Atty. Gen. John Ashcroft has managed to speed up the process for actually deporting illegal aliens, but now liberal interest groups are complaining that the U.S. immigration process does not treat illegal aliens exactly the same way that U.S. courts treat U.S. citizens.
In fact, the entire liberal argument against expedited deportation of illegal aliens is based on the premise that the government should make no distinction at all between illegal aliens and U.S. citizens.
On Aug. 23, 2002, Ashcroft approved final new rules requiring the Board of Immigration Appeals (BIA), which hears appeals from the nations immigration courts, to clear its backlog of 56,000 cases by March 25. Under the Constitution, Congress has authority over immigration. And Congress decided to put the BIA and all immigration courts under the Executive Branch, not the Judicial Branch, because the Constitution also does not grant foreign nationals a "right" to enter the United States or participate in any immigration process here not specifically enacted by Congress.

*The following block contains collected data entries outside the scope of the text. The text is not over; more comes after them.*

## MgSnBi2 [I-42d]
HSE06 with spin-orbit coupling results
narrowing of HSE06's band gap by spin-orbit coupling: 0.00 eV

## Ca6Bi2S3 [C2/m]
HSE06 with spin-orbit coupling results
narrowing of HSE06's band gap by spin-orbit coupling: 0.07 eV

## GeSe [Cmcm]
HSE06 with spin-orbit coupling results
narrowing of HSE06's band gap by spin-orbit coupling: 0.00 eV

## La4AsP3 [Pm-3m]
HSE06 with spin-orbit coupling results
narrowing of HSE06's band gap by spin-orbit coupling: 0.08 eV

## MgSnTe2 [R-3m]
HSE06 with spin-orbit coupling results
narrowing of HSE06's band gap by spin-orbit coupling: 0.00 eV

## Pd3Bi2S2 [I213]
HSE06 with spin-orbit coupling results
narrowing of HSE06's band gap by spin-orbit coupling: 0.00 eV

## Hg2TlI [I4/mmm]
HSE06 with spin-orbit coupling results
narrowing of HSE06's band gap by spin-orbit coupling: 0.00 eV

## B8 BeTe
HSE06 with spin-orbit coupling results
narrowing of HSE06's band gap by spin-orbit coupling: 0.00 eV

compound  system  theory  remark  log10(r_net / s⁻¹) per site at 150 °C, competing reactions neglected  log10(r_net / s⁻¹) per site at 250 °C, competing reactions neglected  log10(r_net / s⁻¹) per site at 350 °C, competing reactions neglected  log10(r_net / s⁻¹) per site at 450 °C, competing reactions neglected
a-SiO₂ slab with 4.1 surface OH per nm²  reaction O-H* + PH3 → O-PH2* + H2, 10 Pa gas pressure, 1.45 nm² cell  transition-state theory on r2SCAN+rVV10  this method missed its lab check on sticking probabilities; one patch of a glass that a learned potential made; the slab has a lower form  -28.6  -23.0  -19.2  -16.4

Computed values

According to MACE-MPA-0 (machine-learned potential), InLi7O4 (C2/m) has a min. optical phonon freq. at Γ (imag. as negative) of -204.4 cm⁻¹.
At the PET-OMat-S (machine-learned potential) level, RbKLa2S4 (C2/m) shows a min. optical phonon freq. at Γ (imag. as negative) of 65.37 cm⁻¹.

The Los Angeles Times has been running critical stories recently on BIAs new tendency to deny immigrants appeals. "Denials of appeals rose to 86% in October from 59% the previous October," the Times reported January 7. On January 6, the Times said, "In February, 9% of the boards decisions were summary rulings; by August, more than half were."

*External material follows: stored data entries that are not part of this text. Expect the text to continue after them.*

{"compound": "rhombohedral CaHg₆F₈", "space_group": "R-3m", "method": "hybrid DFT (HSE06)", "theoretical direct gap Eg^dir [eV]": 3.64}
{"compound": "trigonal Be₂As₂O₇", "space_group": "P-31m", "method": "hybrid DFT (HSE06)", "theoretical direct gap Eg^dir [eV]": 3.58}
{"compound": "LiYS2", "space_group": "Cm", "method": "hybrid DFT (HSE06)", "theoretical direct gap Eg^dir [eV]": 1.01}
{"compound": "hexagonal La2O2S", "space_group": "P-3m1", "method": "hybrid DFT (HSE06)", "theoretical direct gap Eg^dir [eV]": 4.42}
{"compound": "tetragonal lithium aluminium hydride", "space_group": "I-4", "method": "hybrid DFT (HSE06)", "theoretical direct gap Eg^dir [eV]": 6.96}
{"compound": "orthorhombic potassium tin iodide", "space_group": "Pnma", "method": "hybrid DFT (HSE06)", "theoretical direct gap Eg^dir [eV]": 1.49, "theoretical band gap with SOC [eV]": 1.25}
{"compound": "rhombohedral NaRhTe₂", "space_group": "R-3m", "method": "hybrid DFT (HSE06)", "theoretical direct gap Eg^dir [eV]": 1.30}
{"compound": "monoclinic LiMnGeF₇", "space_group": "P2", "method": "hybrid DFT (HSE06)", "theoretical direct gap Eg^dir [eV]": 4.34}
{"compound": "rhombohedral Sc₃Al(BO₃)₄", "space_group": "R32", "method": "DFT (r2SCAN)", "theoretical direct gap Eg^dir [eV]": 4.27}
{"compound": "tetragonal Cs₂AgAuBr₆", "space_group": "I4/mmm", "method": "hybrid DFT (HSE06)", "theoretical direct gap Eg^dir [eV]": 0.96}
{"compound": "tetragonal Cs₂AlHF₄", "space_group": "P4/mmm", "method": "hybrid DFT (HSE06)", "theoretical direct gap Eg^dir [eV]": 6.28}
{"compound": "rhombohedral La₂NiPtO₆", "space_group": "R-3", "method": "DFT (r2SCAN)", "theoretical direct gap Eg^dir [eV]": 2.01}
{"compound": "CoHBO3", "space_group": "Cc", "method": "DFT (r2SCAN)", "theoretical direct gap Eg^dir [eV]": 2.17}
{"compound": "trigonal manganese bromide", "space_group": "P-3m1", "method": "r2SCAN+U+rVV10", "theoretical direct gap Eg^dir [eV]": 3.67, "measured": "MnBr2 (P-3m1): band gap = 4.4 eV (film, 1 layer, 1.7 K, scanning tunnelling spectroscopy)"}
{"compound": "corundum-type Mg₄Nb₂O₉", "method": "hybrid DFT (HSE06)", "theoretical direct gap Eg^dir [eV]": 5.38, "density ρ [g/cm^3]": 4.41, "energy above the convex hull of competing phases [meV/atom]": -21}
{"compound": "double perovskite Ba₂ErRuO₆", "method": "DFT (r2SCAN)", "remark": "4f levels left out", "theoretical direct gap Eg^dir [eV]": 1.11}
{"compound": "monoclinic Cs₂LiAuCl₆", "space_group": "C2/m", "method": "hybrid DFT (HSE06)", "theoretical direct gap Eg^dir [eV]": 1.90}
{"compound": "tetragonal Cu₂Mn₂OTe₂", "space_group": "I4/mmm", "method": "DFT (r2SCAN)", "theoretical direct gap Eg^dir [eV]": 0.55}
{"compound": "monoclinic ordered Ba₀.₅Sr₀.₅HgO₂", "space_group": "C2/m", "method": "hybrid DFT (HSE06)", "theoretical direct gap Eg^dir [eV]": 4.04}
{"compound": "hexagonal lead(II) sulfide", "space_group": "P-62m", "method": "DFT (PBE)", "theoretical direct gap Eg^dir [eV]": 1.24, "measured": "PbS (rocksalt, Fm-3m): smallest direct gap = 0.41 eV (300 K, direct)"}
{"compound": "monoclinic RbSc₂SbS₅", "space_group": "C2/m", "method": "hybrid DFT (HSE06)", "theoretical direct gap Eg^dir [eV]": 2.15}
{"compound": "Bi3O4Br", "space_group": "P2/c", "method": "hybrid DFT (HSE06)", "theoretical direct gap Eg^dir [eV]": 3.49}
{"compound": "spinel Y₂CdS₄", "method": "DFT (r2SCAN)", "theoretical direct gap Eg^dir [eV]": 1.57}
{"compound": "rhombohedral AlSbF₆", "space_group": "R-3", "method": "hybrid DFT (HSE06)", "theoretical direct gap Eg^dir [eV]": 6.03}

The Justice Department says this is because BIA now works more like a regular appeals court. The board will use the standard of review for factual issues in appeals from immigration judges that most appellate courts use-a " clearly erroneous standard," said a Justice Department background paper. "The board will no longer review immigration judges factual findings de novo-or anew."

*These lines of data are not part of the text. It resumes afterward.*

Calculated properties

[r2SCAN meta-GGA] tetragonal Cd6SnSb (P4/mmm, #123), substitutional lead impurity at the cadmium site (PbCd) (next to 8 Cd and 2 Sb), 8.33% Pb doping: density of electronic states g(E) within roughly 0.4 eV on either side of the Fermi level = 0.422 states/eV per atom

Task: estimate the SG4 result for Cu7ScO12 (Im-3, cubic).
Answer: volume 9.3 Å3/atom

Q: What does MACE-MPA-0 (machine-learned potential) give for FeCoMn (Pnma) (+2% uniaxial strain along [010])?
A: The volume is 10.9 Å3/atom.

Q: What does PBEsol give for MgPb2SbP (Cmc2_1, orthorhombic)?
A: The volume is 27.3 Å3/atom.

Q: What does r²SCAN give for Y3N2 (R-3m, rhombohedral)?
A: The volume is 18.5 Å3/atom.

Q: What does r²SCAN give for BiTeSe3 (P2_1/m, monoclinic) (external pressure of 1 GPa)?
A: The volume is 31.0 Å3/atom.

Q: What does HSE06 give for monteponite (CdO)?
A: The volume is 13.0 Å3/atom.
Experimentally, CdO (Fm-3m) has a volume of 12.94 Å³/atom (diffraction).

Q: What does r²SCAN give for Au5Ir3 (P4/mmm, tetragonal)?
A: The volume is 16.2 Å3/atom.

Q: What does r²SCAN give for In2Ag2Cu4Au (C2/m, monoclinic)?
A: The volume is 15.6 Å3/atom.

Justice added, "Appeals are being adjudicated in a timely manner and are carefully considered to ensure that each appellant receives due process."
But 80 liberal groups, including the American Civil Liberties Union (ACLU), the American-Arab Anti-Discrimination Committee, and People for the American Way, signed a March 7, 2002, letter to Congress urging repeal of many reforms enacted in 1996 to expedite immigration processes. "The 1996 immigration laws do not respect the fundamental principles of fairness and due process that are a cornerstone of our American system of justice and which our Constitution affords to every person within our borders, including immigrants," said the letter.
The ACLUs immigrants-rights project says, "It is true that the Constitution does not give foreigners the right to enter the U.S. But once here, it protects them from discrimination based on race and national origin and from arbitrary treatment by the government. . . . Laws that punish them violate their fundamental right to fair and equal treatment."
The American Immigration Lawyers Association (AILA) complained in a May 30 paper about the lack of parity between the U.S. immigration system and the U.S. judicial system. "The laws expand the grounds of deportation, subjecting long-term immigrants to mandatory detention and automatic deportation for relatively insignificant crimes. Low-level immigration officials act as judge and jury, and the federal courts lack the power to review most deportation decisions and INS activities."
If they had their way, illegal aliens would still enjoy the pre-Ashcroft system in which endless appeals in the immigration courts permanently postponed the deportation of many illegal aliens.